Movie credits: before movie vs. After movie

This is something I’ve been curious about…

Today, when you see a movie, the movie credits are rolled after the movie. Way back when, the full movie credits were shown before the movie began and at the end of the movie, they showed “The End” and that was it.

As best as I can tell, the changeover happened sometime in the 1970s. Does anyone know why this happened?

George Lucas did not want to disrupt the opening scene of Star Wars with film credits.

There were plenty of movies with a cold opening before Lucas came along. I think the question is more about the post credits that run for ten minutes listing things down to the caterer’s dog-walker. I have puzzled about this from time to time as well.

George Lucas is credited with popularizing this with his Star Wars films which display only the film’s title at the start.[1] His decision to omit opening credits in his films Star Wars (1977) and The Empire Strikes Back (1980) led him to resign from the Directors Guild of America after being fined $250,000 for not crediting the director during the opening title sequence. However, Hollywood had been releasing films without opening credits for many years before Lucas came along, most notably Citizen Kane, West Side Story, 2001: A Space Odyssey and The Godfather.

This has more to do with production contracts than anything else. The dog-walker had a contract with the production company for dog walking during the shooting of the film that required they give him or her a screen credit, perhaps in addition to, or instead of, paying them. Everybody wants their 15 minutes of fame.

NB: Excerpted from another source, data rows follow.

With LDA, we obtain for Si7C in I-42m a calculated band gap of 0.3 eV.
With HSE06, we obtain for a Sb-for-S substitution (Sb_S) (next to 1 Ag, 1 Ge and 2 Rh) in RhAgGeS4 in Imma, no. 74 (1 in 16) (remark: doubtful) a net spin moment of the cell of 0.500 μB and a largest spin moment on one atom of 0.074 μB.
Calculations on a N-for-O substitution (N_O) (site 1 of 2) in LuH2O2Cl in Pnma, no. 62 (1 in 16) with HSE06 yield a calculated widest gap near the Fermi level of 3.311 eV, a calculated gap between filled and empty levels of 2.493 eV and a net spin moment of the cell of 1 μB.
With optB86b-vdW, we obtain for In2GaAl3P6 in C2 a calculated widest gap near the Fermi level of 1.585 eV and a calculated gap between filled and empty levels of 1.585 eV.
Calculations on a Cr-for-Pb substitution (Cr_Pb) in alpha-PbO (1 in 16) with r²SCAN+rVV10 (remark: doubtful: differences from other cells or methods may come from unequal k-meshes, smearings or other settings) yield a largest spin moment on one atom of 3.040 μB.
With r²SCAN, we obtain for a Se-for-O substitution (Se_O) (3-fold site) in SnMn2ZnO6 in R3, no. 146 (1 in 24) a lattice constant a of 5.254 Å, a lattice constant c of 14.35 Å, a mean distance from the doped site to its 3 nearest neighbours of 2.393 Å and a change in volume per atom of 5.116 %.
Calculations on the (100) facet of MgLiFrTe2 in I-4m2, no. 119 (6.9 Å film) with HISS (remark: doubtful: the cells may differ in a second way, such as a distortion that only some of them made, so their differences needn't come from the stated change) yield an electron affinity of 2.8 eV.
Calculations on wurtzite MgSe in P63mc, no. 186 with HSE06 yield a calculated widest gap near the Fermi level of 3.651 eV and a calculated gap between filled and empty levels of 3.651 eV. Experiment gives MgSe (zinc blende, F-43m) a band gap of 4.05 eV (300 K).
With LDA, we obtain for the neutral Al vacancy (V_Al) (11-fold site) in Al8Cu3Ag2 in Cmmm, no. 65 (26-atom cell) a density of states within about 0.4 eV of the Fermi level of 0.279 states/eV per atom.
With PET-OMat-S (machine-learned potential), we obtain for NiPt4La in P6/mmm, no. 191 an energy of formation of -0.7 eV/atom.
Calculations on a Se-for-S substitution (Se_S) (6-fold site) in BiTl2ScS4 in P2/m, no. 10 (1 in 16) with HSE06 (remark: doubtful: it includes the strain energy of another functional's geometry) yield a substitution energy of 0.1 eV.
Calculations on the (101) facet of BiCu3Ba2O6 in P4/mmm, no. 123 (7.3 Å film) with HSE06 yield a work function of 3.5 eV.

YScZn4 in P6/mmm | r2SCAN | Im ε_inter at ħω = 0.5 eV: 49 | Im ε_inter at ħω = 0.75 eV: 58 | Im ε_inter at ħω = 1 eV: 30 | Im ε_inter at ħω = 1.25 eV: 22 | Im ε_inter at ħω = 1.5 eV: 18 | Im ε_inter at ħω = 2 eV: 11
trigonal BaCrIO6 in P312 | r2SCAN | shortest I–O bond length: 1.90 Å | shortest Cr–O bond length: 1.99 Å | shortest Ba–O bond length: 2.69 Å
triclinic La3Np2O10 in P-1 | r2SCAN+U | μ_0M_s: 0.16 T
monoclinic Na3In(PO4)2 in C2/m | r2SCAN | effective mass of electrons along the crystallographic b axis: 0.46 m0 | me* (7° from [100]): 0.54 m0 | electron effective mass at 7° from the normal to the ab plane: 0.65 m0
triclinic Mg5Al(OH)13·4H2O in P1 | r2SCAN+rVV10 | average Bader volume per Mg atom: 4.6 Å³ | average Bader volume per Al atom: 3.3 Å³ | average Bader volume per O atom: 16.4 Å³ | average Bader volume per H atom: 2.2 Å³
tetragonal ScMnPd6 in P4/mmm | r2SCAN | elastic stiffness C11: 195 GPa | elastic stiffness C12: 142 GPa | elastic stiffness C13: 141 GPa | elastic stiffness C33: 195 GPa | elastic stiffness C44: 85.3 GPa | elastic stiffness C66: 86.3 GPa
orthorhombic Ti3Rh2Cu in Cmmm | r2SCAN | V/N: 14.6 A^3/atom
tetragonal Ag2Pd14Te9 in I4/m | r2SCAN | number of 5p electrons per tellurium atom in filled states: 4.1 | Te 5p-band center vs. EF (occupied states): -4.23 eV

With r2SCAN+rVV10, we obtain for MoCl5 adsorbed on a full inhibitor layer of acetylacetone (enol) (bound by Hacac + OH* → C5H7O2* + H2O; 3.6 per nm²), less one molecule per cell, on a-Al₂O₃ (7.2 OH/nm²) (simulation cell cross-section 1.11 nm²) (remark: a better pose may have been missed; one patch of a glass that a learned potential made; the adsorbed precursor has a lower state, perhaps behind a barrier; the slab has a lower form) a nearest-neighbour distance from the molecule's Cl to inhibitor H of 2.77 Å, a height of the precursor's Mo relative to the undisturbed layer's topmost non-H atom of 0.2 Å and a net Bader charge of the adsorbed molecule of -0.25 e. With r2SCAN+rVV10, we obtain for WCl5 adsorbed on a full inhibitor layer of acetic acid (bound by AcOH → C2H3O2* + ½ H2; 7.4 per nm²), less one molecule per cell, on bare W(110) (1.48 nm² cell) (remark: the adsorbed precursor is ionized, so this holds only at about one per cell) a nearest-neighbour distance from the molecule's Cl to inhibitor H of 2.73 Å, a height of the precursor's W relative to the undisturbed layer's topmost non-H atom of 3.5 Å and a net Bader charge of the adsorbed molecule of -0.70 e.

am-Al2O3 with a surface F concentration of 7.2 at./nm², surface Al atom (bonded to F and 4 O, and to Cl of the adsorbate; 1.7 Å below the adsorbate-free surface's top heavy atom) beside intact adsorbed AlCl3, adsorption density 0.90 nm⁻² by r2SCAN ΔSCF on r2SCAN+rVV10 geometries (remark: its lab check passed, but had no case like this; one small patch, and a learned potential made the glass; the surface is metastable, as it has a lower form; its calibration, in a metal, may not carry over; a bond of the surface opens) -> Al 2p3/2 binding energy (referenced to the vacuum level of the adsorbate-free surface, calibrated to one measured line) 81.82 eV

- Sn4S5Se3 (P3m1), +0.8% biaxial strain in the (0001) plane: HSE06@PBE calculated minimum direct band gap 1.614 eV [measured: unstrained SnS1.25Se0.75 (alloy, P-3m1): optical gap 1.71 eV (300 K, piezoreflectance)]
- half-Heusler ErNiSb (F-43m), -0.75% biaxial strain in the (001) plane: r2SCAN average Fermi velocity 1.182 10⁵ m/s, highest spin magnetic moment among all atomic sites 2.887 Bohr magnetons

Although this has been attributed to Lucas not wanting credits before the opening crawl, there are numerous films with minimal or no credits occurring long before Lucas even graduated from USC. Aside from those already mentioned (and Kubrick wanted no titles and no intermission in his film), Welles’ Touch of Evil has no titles other than the “Universal-International” before the extended opening sequence following the bomb through the US-Mexico border check point.

The reason that there are extended end credits is due to the fall of the studio system in which actors, directors, and production personnel who were employees of the producing studio with no rights to independent contractors who were members of guilds or unions which gave them collective bargaining power to demand explicit credit (and for some, rights to residuals). This required providing credits in the film itself per contracts and became a big source of lawsuits and negotiations over who can demand what credit and in which order they appear.

Although there is no requirement overall that these credits appear at the end of the film this is the obvious place to put them as nobody wants to sit through ten minutes of credits at the opening to discover who ‘Best Boy’ was, and because there were just a few companies actually doing the end credit text scrolls they essentially came up with a standardized way of presenting them which includes disclaimers, music credits, “No animals were harmed in the making of…”, production logos, et cetera. Directors, headline actors, and sometimes producers and key production personnel will also have contract requirements specifying that they appear in the opening credits, and the order in which they appear is often a major negotiation between multiple parties.

It isn’t just “15 minutes of fame”; for freelance contractors working in film these credits are literally their c.v., especially given how production companies will often go to great length to deny credit out of spite or to prevent paying residuals. Having one’s name or company name in the end credits is incontrovertible truth that they have worked on the film. One relatively recent issue were CGI animators who were often given only a group credit under the lead animator, even though the list of animators working on a large scale film is often larger than the cast. Given how quickly animation companies go bankrupt (see the documentary Life After Pi) getting individual credit is crucial to getting hired elsewhere.

Stranger

Yeah, I kind of understand this with some movies. I mean, it costs nothing, and even if your name is only up for a few seconds ten minutes after the end of the movie, what if that movie turns out to be another Citizen Kane, and your name is there for the rest of time? If it’s Fast and Furious 17, maybe not so much.